WOTUS “News” – Groundwater is Out
While everyone may be tone deaf to the latest developments related to the definition of navigable waters, affectionately known as the Waters of the United States (“WOTUS” for short); the US EPA has released a rather significant Interpretive Statement that addresses whether the Clean Water Act (CWA) National Pollutant Discharge Elimination System (NPDES) permit program applies to releases of a pollutant from a point source to groundwater. Spoiler alert, it doesn’t.
Reportedly, this Interpretative Statement reflects the US EPA’s consideration of public comments received in response to its February 20, 2018 Federal Register notice on the same topic, and an analysis of the statute, its text, structure, and legislative history. As a result, the US EPA has concluded that the CWA is best read as excluding all releases of pollutants from a point source to groundwater from NPDES program coverage, regardless of a hydrologic connection between the groundwater and jurisdictional surface water.
DISCTRICT COURT RULINGS
Perhaps more interesting than a definitive statement from the US EPA regarding WOTUS, is the acknowledgement that its interpretation does not apply to states in the Ninth and Fourth Circuits, as explained therein, since existing court decisions have ruled the exact opposite. The US EPA is, “simply choosing to maintain the status quo pending further clarification by the Supreme Court.” The rationale behind the interpretative statement, simply explained by the Sixth Circuit in Kentucky Waterways Alliance v. Kentucky Utilities Co., held that the ‘‘text and statutory context of the CWA’’ make clear that the statute “does not extend to reach this form of pollution.” The court went on to state, “It is true that Congress sought to protect navigable waters with the CWA … But it also imposed several textual limitations on the means used to reach that goal. Had it wished to do so, Congress could have prohibited all unpermitted discharges of all pollutants to all waters. But it did not go so far. Instead, Congress chose to prohibit only the discharge of pollutants to ‘navigable waters from any point source.”’
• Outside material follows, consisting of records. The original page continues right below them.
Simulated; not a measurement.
{"formula": "ZnGaAl", "space_group": "I4mm", "property": "electric field gradients and quadrupole couplings", "method": {"name": "r²SCAN", "program": "dft", "known_error": "In our tests on 74 crystals, 83 quadrupole couplings of various elements lay typically 10% from the measured ones, and within 25% four times in five, though small ones can be far off."}, "notes": ["The gradients are for atoms at rest. Vzz is the tensor's principal value of largest size. A coupling is the size of eQVzz/h, for the isotope's tabulated quadrupole moment Q (Stone, IAEA, INDC(NDS)-0833, 2021)."], "caution": "Some of these results are doubtful; see the notes after them.", "structure": {"cell": {"a": 2.845, "c": 11.762}, "sites": [["Zn", "2a", 0, 0, 0], ["Ga", "2a", 0, 0, 0.332], ["Al", "2a", 0, 0, 0.6595]], "relaxed_in": "r²SCAN", "starting_structure": "a calculated one from the Alexandria database"}, "values": {"sites": {"Zn": {"Vzz_1e21_V_per_m2": -0.58, "asymmetry": 0.0, "isotope": "67Zn", "quadrupole_coupling_size_MHz": 1.71, "highest_NQR_line_MHz": 0.512}, "Ga": {"Vzz_1e21_V_per_m2": -1.21, "asymmetry": 0.0, "isotope": "69Ga", "quadrupole_coupling_size_MHz": 5.0, "highest_NQR_line_MHz": 2.5}, "Al": {"Vzz_1e21_V_per_m2": 0.52, "asymmetry": 0.0, "Vzz_axis": "along c", "isotope": "27Al", "quadrupole_coupling_size_MHz": 1.85, "highest_NQR_line_MHz": 0.556}}}, "ground_state": {"method": "r²SCAN", "program": "dft", "energy_above_hull_meV_per_atom": 81, "magnetic_order": "none"}, "notes_on_the_results": {"notes": ["By Löwdin's projections, Al's p orbital along the axis of Vzz holds 0.80 electrons, and the two across it 0.75 each on average. These counts move charge from anions to cations, so they compare only between sites with like neighbours, and to about 0.03 electron. In our tests an imbalance of under 0.2 electron followed the gradient poorly.", "At Zn and Ga, a coarser mesh of k-points may change the gradient by up to a quarter, or by 0.04 × 10²¹ V/m² where it is small."]}, "run_times": {"this_property": ["r²SCAN single point with electric field gradients (3 atoms, 21,600 k-points): 16 s on 16 vCPUs (AMD EPYC).", "r²SCAN single point with electric field gradients (3 atoms, 8,000 k-points): 27 s on 4 vCPUs (AMD EPYC).", "r²SCAN single point (3 atoms, 4,608 k-points): 19 s on 4 vCPUs (Intel Xeon).", "Together these used 7.3 vCPU-minutes."]}}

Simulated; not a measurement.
{"formula": "PbGa2UBr8", "space_group": "P2/m", "property": "Bader charges", "method": {"name": "r²SCAN+U (U = 1 eV on uranium), with Bader's analysis of the density", "program": "our DFT code", "known_error": "In our tests on over 100 crystals, our DFT code's and VASP's mean charges of an element differed by 0.01 e in the median, and by about 0.3 e at most, in perchlorates, where our DFT code's match a calculation with all the electrons."}, "notes": ["A Bader charge is not an oxidation state: in a salt it's usually smaller, and in an alloy it also counts how the atoms share the space.", "Our own script averages the atoms' charges, and gives any maximum of the density on a bond between two like atoms of a non-metal or metalloid to those atoms.", "The values leave out spin–orbit coupling.", "The remaining notes are on the crystal's structure and ground state.", "The ground state's moments on uranium are the spins alone, without the orbital moments that spin–orbit coupling brings. The real moments on uranium, and their order, may be quite different, or they may vanish.", "In our tests on UO₂, CeO₂ and CeF₃, the gap in r²SCAN+U was about 1 to 3 eV too narrow (against the measured gaps in Chen and Kaltsoyannis, J. Phys. Chem. C 126, 11426, 2022; Lukens et al., Chemical Science, 2023; and Itoh et al., Journal of Luminescence, 2009).", "r²SCAN+U can choose the wrong magnetic order, or give one to a crystal that really has none."], "caution": "The crystal's structure or ground state is in some doubt; see the notes after the results.", "structure": {"cell": {"a": 6.925, "b": 8.87, "c": 7.229, "beta": 92.06}, "sites": [["Pb", "1a", 0, 0, 0], ["Ga", "2l", 0.5, 0.2333, 0.5], ["U", "1b", 0, 0.5, 0], ["Br", "2m", 0.2619, 0, 0.3427], ["Br", "2n", 0.2184, 0.5, 0.3211], ["Br", "4o", 0.2341, 0.2662, 0.8584]], "relaxed_in": "r²SCAN+U (U = 1 eV on uranium)", "starting_structure": "a calculated one from the Alexandria database"}, "values": {"mean_charges_e": {"Pb": 1.23, "Ga": 0.71, "U": 2.24, "Br": -0.61}, "mean_basin_volumes_Å3": {"Pb": 26.3, "Ga": 25.4, "U": 20.6, "Br": 41.6}}, "ground_state": {"method": "r²SCAN+U", "program": "our DFT code", "energy_above_hull_meV_per_atom": 114, "magnetic_order": "ferromagnetic", "kind_of_order_is_decided_in_this_method": false}, "notes_on_the_results": {"notes": ["The basins leave out 3% of the cell, where the density is under 0.001 electrons per bohr³.", "The remaining notes are on the crystal's structure and ground state.", "The magnetic order is undecided, since the lowest states are too close to rank with confidence.", "The gap depends on the order: in r²SCAN+U and on the same k-points, another state, with opposed spins and no net moment, has a gap that is 0.05 eV wider.", "An order of the f orbitals shifts atoms by up to 0.02 Å, which is averaged out in the structure that is given."]}, "run_times": {"this_property": ["Our DFT code, r²SCAN+U single point with Bader charges (12 atoms, 96 k-points, spin-polarised): 84 s on 16 vCPUs (Intel Xeon)."]}}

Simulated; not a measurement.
{"formula": "Ca3Au6Zn5", "space_group": "Pmmn", "property": "electric field gradients and quadrupole couplings", "method": {"name": "r²SCAN", "program": "dft", "known_error": "In our tests on 74 crystals, 83 quadrupole couplings of various elements lay typically 10% from the measured ones, and within 25% four times in five, though small ones can be far off."}, "notes": ["The gradients are for atoms at rest. Vzz is the tensor's principal value of largest size. A coupling is the size of eQVzz/h, for the isotope's tabulated quadrupole moment Q (Stone, IAEA, INDC(NDS)-0833, 2021). A site's number counts its element's sites in the structure's order. The gradients are calculated with harder PAW data than usual, which can change the gradients at elements other than Au by about a tenth.", "Spin–orbit coupling is left out, which can move the gradients at and beside Au. In our tests it moved some heavy elements' by next to nothing, and Bi's in Bi₂Se₃ by over half."], "caution": "Some of these results are doubtful; see the notes after them.", "structure": {"origin_choice": 2, "cell": {"a": 4.454, "b": 13.365, "c": 9.098}, "sites": [["Ca", "2a", 0.25, 0.25, 0.2451], ["Ca", "4e", 0.25, 0.551, 0.2492], ["Au", "2b", 0.25, 0.75, 0.0529], ["Au", "2b", 0.25, 0.75, 0.4295], ["Au", "4e", 0.25, 0.1163, 0.9669], ["Au", "4e", 0.25, 0.5788, 0.6162], ["Zn", "2a", 0.25, 0.25, 0.7474], ["Zn", "4e", 0.25, 0.1179, 0.5327], ["Zn", "4e", 0.25, 0.578, 0.898]], "relaxed_in": "r²SCAN", "starting_structure": "a calculated one from the Alexandria database"}, "values": {"sites": {"Ca1": {"Vzz_1e21_V_per_m2": 1.19, "asymmetry": 0.39, "isotope": "43Ca", "quadrupole_coupling_size_MHz": 1.17, "highest_NQR_line_MHz": 0.247}, "Ca2": {"Vzz_1e21_V_per_m2": 0.8, "asymmetry": 0.84, "isotope": "43Ca", "quadrupole_coupling_size_MHz": 0.792, "highest_NQR_line_MHz": 0.157}, "Zn1": {"Vzz_1e21_V_per_m2": null}, "Zn2": {"Vzz_1e21_V_per_m2": 4.04, "asymmetry": 0.48, "isotope": "67Zn", "quadrupole_coupling_size_MHz": 11.9, "highest_NQR_line_MHz": 3.43}, "Zn3": {"Vzz_1e21_V_per_m2": -3.33, "asymmetry": 0.7, "isotope": "67Zn", "quadrupole_coupling_size_MHz": 9.82, "highest_NQR_line_MHz": 2.73}}}, "ground_state": {"method": "r²SCAN", "program": "dft", "energy_above_hull_meV_per_atom": 18, "magnetic_order": "none"}, "notes_on_the_results": {"notes": ["In 10²¹ V/m², Vzz comes out as +0.45 (asymmetry 0.10) at Zn1. That isn't given as a value, since it changes much with the k-points.", "By Löwdin's projections, Au1's d orbitals hold 9.76 electrons, and dxy + dx²−y² − (dxz + dyz)/2 − dz² is −0.03, with z along the axis of Vzz; Au3's d orbitals hold 9.74 electrons, and dxy + dx²−y² − (dxz + dyz)/2 − dz² is −0.01, with z along the axis of Vzz; Au4's d orbitals hold 9.74 electrons, and dxy + dx²−y² − (dxz + dyz)/2 − dz² is +0.01, with z along the axis of Vzz. These counts move charge from anions to cations, so they compare only between sites with like neighbours, and to about 0.03 electron. A positive imbalance makes Vzz more positive, but uneven p orbitals, which aren't counted, often outweigh it.", "At Ca1, Ca2, Zn2 and Zn3, a coarser mesh of k-points may change the gradient by up to a quarter, or by 0.04 × 10²¹ V/m² where it is small.", "Where the asymmetry is near 1, Vzz's sign and axis say little."]}, "run_times": {"this_property": ["r²SCAN single point with electric field gradients, 2 runs (28 atoms, 800 eV cutoff): 1.9 min (135 k-points) and 2.8 min (192 k-points) on 16 vCPUs (Intel Xeon).", "r²SCAN single point (28 atoms, 162 k-points): 75 s on 16 vCPUs (Intel Xeon).", "Together these used 94 vCPU-minutes."]}}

Absent court decisions, the real determination of omission of the applicability of the CWA to groundwater concerns the implied states’ responsibility to regulate pollutant discharges to groundwater under a state authority. As there is nothing restricting a state from doing so, the assumption would be that states could regulate contaminated discharge into groundwater, if desired, under their existing legal authority. Added to that, and beyond state programs, three other federal statutes touch upon discharges to groundwater: the Safe Drinking Water Act (‘‘SDWA’’), the Resource Conservation and Recovery Act (‘‘RCRA’’), and the Comprehensive Environmental Response, Compensation, and Liability Act (‘‘CERCLA’’).
Under the SDWA, the US EPA has established requirements for state programs to regulate underground injection of fluids and to establish minimum requirements for effective state programs to prevent underground injection which endangers drinking water sources (defined under SDWA to mean underground water which supplies, or can reasonably be expected to supply, any public water system).
RCRA has several provisions that expressly address groundwater monitoring and remediation at hazardous waste treatment, storage, and disposal (TSD) facilities. Monitoring includes identifying background, or upgradient water sources, and statistically comparing the water quality between the TSD and background sources in order to identify impact from the TSD facility to groundwater.
CERCLA provides protections for groundwater quality and for surface waters impacted by releases to groundwater. CERCLA provides the US EPA with a number of tools to address releases of hazardous substances specifically where a “hazardous substance is released or there is a substantial threat of such a release into the environment,” or “where there is a release or substantial threat of release of any pollutant or contaminant which may present an imminent and substantial danger to the public health or welfare.”
The US EPA is soliciting additional public input for the Interpreted Statement regarding what may be needed to provide further clarity and regulatory certainty on this issue. The comment period ends June, 7, 2019.